Shares of apparel retailer Gap (NYSE:GPS) were up this morning in heavy trading following the release of strong September sales. Double-digit same-store sales gains in all three key divisions offer further indication that the would-be fashion dictator is serious about getting back on track from a fashion and marketing perspective.

LouAnn Lofton gave the company a high five for its second-quarter performance in August. This has proven important in a slow economy -- particularly for mass-market retailers like Gap, as customers have focused on staple items, hurting companies that over-marketed fashion items. (This clearly impacted Gap Kids competitor The Children's Place (NYSE:PLCE), another company we examined today.)

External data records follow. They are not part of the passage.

DFT results

ilmenite-type MgTiO3 was studied in HSE06 hybrid DFT, where its computed band gap equals 5.34 eV. Experimentally, it has a band gap of 3.7 eV (298 K).
Ti2MoZr6N3 (C2/m) was studied in r2SCAN meta-GGA, where its mean distance from Mo to its 2 nearest neighbours equals 2.060 Å and its mean distance from Ti to its 2 nearest neighbours equals 1.996 Å.
TaSn3S4Se4 (P3m1) was studied in r2SCAN meta-GGA (remark: doubtful: it includes the strain energy of another functional's geometry), where its formation energy equals -0.58 eV/atom.
Sc6O (P-31m) (-1.5% [0001] uniaxial strain) was studied in r2SCAN meta-GGA, where its volume equals 20.8 Å³/atom.
Rh7In (Fm-3m) was studied in DFT (PBEsol), where its lowest optical phonon at the zone centre (negative if imaginary) equals 101.3 cm⁻¹.
Within HSE06 hybrid DFT, SnGeSi (Cm) is found to have an energy of mixing from Ge2Si and Sn2Si in the Imma structure of 8.896 meV/atom.
1T-NbTe2 (P-3m1) was studied in vdW-DF2, where its volume equals 31.4 Å³/atom. Experimentally, NbTe2 (C2/m) has a volume of 26.20 Å³/atom (diffraction).
Within SevenNet-l3i5 (machine-learned potential), PbB2ZrO6 (R-3) is found to have a bulk modulus of 102 GPa.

Simulation summary

formula	symmetry	functional	result	lab value
Mn2LiO4	P-4m2, tetragonal	r²SCAN+U	formation energy -2.06 eV per atom	Mn2LiO4 (Fd-3m): formation enthalpy -1381 kJ/mol (298 K)
VBiO4	Pbcn, orthorhombic	DFT-r2SCAN	volume 13.3 Å³ per atom	volume 13.51 Å³/atom (diffraction)
CrTaTi	Cmcm, orthorhombic	DFT-r2SCAN	largest atomic moment 1.94 μB; magnetisation 0.00 T; size of the spin polarisation at Fermi level 0.00 %; lead of parallel spins over the best other order -81 meV per magnetic atom	-
SrCu3O4	Pm-3n	r²SCAN+U	bulk modulus 153 GPa	-
Ga3MnTi4(101) surface	P4/mmm, tetragonal	DFT-r2SCAN	surface energy 1.84 J/m²	-
CaCu3Os4O12	Im-3	r²SCAN+U	bulk modulus 237 GPa	-
BeZnCu3O5	P42mc, tetragonal	DFT-HSE06	largest atomic moment 0.71 μB; magnetisation 0.11 T; lead of parallel spins over the best other order -5 meV per magnetic atom	-
AlNi4MnMg2	I4/mmm, tetragonal	DFT-r2SCAN	formation energy -0.28 eV per atom	-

DFT results

1. rhombohedral ordered Hf$_{0.5}$Zr$_{0.5}$Se$_{2}$ in R-3m, neutral Se vacancy ($\mathrm{V_{Se}}$) (next to 1 Hf, 3 Se and 3 Zr), 24-atom cell, from the pure elements: PBEsol formation energy 0.64 eV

| formula | system | method | remark | thermodynamic threshold energy at 0 K [eV] |
|---|---|---|---|---|
| the gas-phase dissociative ionization e⁻ + InH(OiPr) → InH + OiPr⁺ (rearranged) + 2 e⁻ | - | PBE0-D3(BJ)//ωB97X-D3(BJ) | not checked against measurements | 7.50 |
| the gas-phase dissociative ionization e⁻ + OsOF3 → OsF3 + O⁺ + 2 e⁻ | - | r2SCAN-D4//ωB97X-D3(BJ) | not checked against measurements | 19.46 |
| gas-phase dissociative ionization e⁻ + TiCl4(SMe2) → TiCl3(SMe2) + Cl⁺ + 2 e⁻ | - | PBE0-D3(BJ)//ωB97X-D3(BJ) | not checked against measurements | 16.18 |
| dissociative electron ionization of gaseous CF<sub>3</sub>CH<sub>2</sub>CHF<sub>2</sub> to CF<sub>3</sub>, rearranged CHF<sub>2</sub>CH<sub>2</sub>⁺ and 2e⁻ | parent molecule: 1,1,1,3,3-pentafluoropropane | CCSD(T)//ωB97X-D3(BJ) | - | 11.90 |
| Cl⁻ production by DEA to gas-phase RuHCl with RuH as the neutral fragment | - | ωB97M-V//ωB97X-D3(BJ) | not checked against measurements; a ground state's spin is unsure | -0.13 |
| the gas-phase dissociative ionization e⁻ + RuCl3(OH) → RuCl3 + OH⁺ + 2 e⁻ | - | B2GP-PLYP-D3(BJ)//ωB97X-D3(BJ) | not checked against measurements | 15.70 |
| ionizing collision of an electron with a free CF<sub>3</sub>CHF molecule producing CF<sub>3</sub>CF + H⁺ + 2e | parent molecule: 1,2,2,2-tetrafluoroethyl radical | PBE0-D3(BJ)//ωB97X-D3(BJ) | not checked against measurements | 17.94 |
| the gas-phase ion-pair formation e⁻ + LaCl2(NHMe) → LaCl(NHMe)⁺ + Cl⁻ + e⁻ | - | PBE0-D3(BJ)//ωB97X-D3(BJ) | not checked against measurements | 7.08 |
| gas-phase ion-pair formation e⁻ + Zr(iPr)Cl3 → Zr(iPr)Cl2⁺ + Cl⁻ + e⁻ | - | ωB97M-V//ωB97X-D3(BJ) | not checked against measurements | 8.01 |
| the gas-phase dissociative electron attachment e⁻ + ZrF4(OMe2) → ZrF4⁻ + Me2O | - | B2GP-PLYP-D3(BJ)//ωB97X-D3(BJ) | not checked against measurements | 0.38 |
| the gas-phase dissociative electron attachment e⁻ + SbO2(OH) → SbO2 + OH⁻ | - | B2GP-PLYP-D3(BJ)//ωB97X-D3(BJ) | not checked against measurements | 1.16 |
| gas-phase ion-pair formation e⁻ + ZnMe2(NCMe) → ZnMe(NCMe)⁺ + CH3⁻ + e⁻ | NCMe: acetonitrile | ωB97M-V//ωB97X-D3(BJ) | not checked against measurements | 7.88 |
| the gas-phase dissociative electron attachment e⁻ + Si(OMe)2(OiPr) → Si(OMe)(OiPr) + OCH3⁻ | - | B2GP-PLYP-D3(BJ)//ωB97X-D3(BJ) | not checked against measurements | 1.36 |
| the gas-phase dissociative ionization e⁻ + ClF3 → ClF2 + F⁺ + 2 e⁻ | - | PBE0-D3(BJ)//ωB97X-D3(BJ) | not checked against measurements | 19.32 |
| gas-phase dissociative ionization e⁻ + IrCp → Ir + Cp⁺ + 2 e⁻ | - | r2SCAN-D4//ωB97X-D3(BJ) | not checked against measurements; includes a large, rough spin-orbit shift | 11.24 |
| gas-phase dissociative ionization e⁻ + TaCl4(OMe) → TaCl4⁺ + OCH3 + 2 e⁻ | - | B2GP-PLYP-D3(BJ)//ωB97X-D3(BJ) | not checked against measurements | 11.28 |
| gas-phase dissociative electron attachment e⁻ + Se(NEtMe)(OH) → Se(NEtMe)⁻ + OH | - | B2GP-PLYP-D3(BJ)//ωB97X-D3(BJ) | not checked against measurements | 1.12 |
| ion-pair production in the gas phase (e + SbO<sub>2</sub>(OH) → SbO<sub>2</sub>⁺ + OH⁻ + e) | - | CCSD(T)//ωB97X-D3(BJ) | not checked against measurements; a ground state's spin is unsure | 11.48 |
| gas-phase ion-pair formation e⁻ + W(NtBu)2 → W(NtBu)⁻ + NtBu⁺ (rearranged) + e⁻ | - | r2SCAN-D4//ωB97X-D3(BJ) | not checked against measurements | 10.71 |
| the gas-phase dissociative electron attachment e⁻ + SiClI → SiI + Cl⁻ | - | ωB97M-V//ωB97X-D3(BJ) | not checked against measurements | 0.81 |
| dipolar dissociation (DD) channel e + C<sub>3</sub>F<sub>6</sub> → F⁻ + [CF<sub>3</sub>CFCF]⁺ + e (gas phase, rearranged cation) | parent molecule: hexafluoropropene | PBE0-D3(BJ)//ωB97X-D3(BJ) | not checked against measurements | 9.41 |
| gas-phase dissociative ionization e⁻ + IrMeF2 → IrMeF⁺ (rearranged) + F + 2 e⁻ | - | B2GP-PLYP-D3(BJ)//ωB97X-D3(BJ) | not checked against measurements | 12.82 |
| I⁻ production by DEA to gas-phase WI<sub>3</sub> with WI<sub>2</sub> as the neutral fragment | - | B2GP-PLYP-D3(BJ)//ωB97X-D3(BJ) | not checked against measurements | 0.39 |
| gas-phase dissociative ionization e⁻ + SiF2(NEtMe) → SiF2 + NEtMe⁺ (rearranged) + 2 e⁻ | - | r2SCAN-D4//ωB97X-D3(BJ) | not checked against measurements | 7.51 |
| gas-phase dissociative ionization e⁻ + LaCl3(OMe2) → LaCl2(OMe2)⁺ + Cl + 2 e⁻ | - | ωB97M-V//ωB97X-D3(BJ) | not checked against measurements | 10.62 |
| gas-phase dissociative electron attachment e⁻ + Co(CO)(NO)(CNMe) → Co(CO)(NO) + CNMe⁻ (as loosely held pieces) | CNMe: methyl isocyanide | B2GP-PLYP-D3(BJ)//ωB97X-D3(BJ) | not checked against measurements | 1.86 |
| ionizing collision of an electron with a free GaCl<sub>2</sub>(NH<sub>2</sub>) molecule producing GaCl(NH<sub>2</sub>) + Cl⁺ + 2e | - | r2SCAN-D4//ωB97X-D3(BJ) | not checked against measurements | 17.32 |
| Br-atom loss on electron ionization of gaseous IrClBr<sub>3</sub> (products: IrClBr<sub>2</sub>⁺ + Br + 2 e⁻) | - | PBE0-D3(BJ)//ωB97X-D3(BJ) | not checked against measurements; a ground state's spin is unsure | 11.02 |
| the gas-phase dissociative electron attachment e⁻ + Pb(OH)4 → Pb(OH)3⁻ + OH | - | B2GP-PLYP-D3(BJ)//ωB97X-D3(BJ) | not checked against measurements | -1.31 |
| gas-phase dissociative electron attachment e⁻ + BeMe2 → BeMe + CH3⁻ | - | PBE0-D3(BJ)//ωB97X-D3(BJ) | not checked against measurements | 3.92 |
| gas-phase dissociative electron attachment e⁻ + Ge(hmds) → Ge⁻ + hmds | hmds: bis(trimethylsilyl)amido | ωB97M-V//ωB97X-D3(BJ) | not checked against measurements | 2.58 |
| gas-phase ion-pair formation e⁻ + triaz → (CH3)2CHNN⁻ (as loosely held pieces) + NiPr⁺ (rearranged) + e⁻ | parent molecule: the neutral radical of the 1,3-diisopropyltriazenido ligand | B2GP-PLYP-D3(BJ)//ωB97X-D3(BJ) | not checked against measurements | 7.23 |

When considering Gap, however, it pays to revisit the arguments cited when our Rule Maker Portfolio made the painful decision to sell the stock. Particularly convincing was a deteriorating Flow Ratio, which reflects how well a company manages its working capital.

Ideally, the Flow Ratio comes in below 1.0, meaning the company is delaying more of its own payments than it carries in inventory and unpaid bills. (More on the "Flowie" and how it's calculated is available in our archive.) When the Rule Maker sold, Gap had consistently come in above the cutoff of 1.25 for several quarters running.

Things have looked much better over the last six quarters, according to data from Multex Investor and Gap's SEC filings. The Flow Ratio has come in at 1.27 or better in all six, generally coming in near -- and in one case, even below -- the "magic" 1.0.

That's another good sign from this company on the mend -- and another reason investors should look forward to the balance sheet data in the second-quarter 10Q, as well as the company's third-quarter earnings.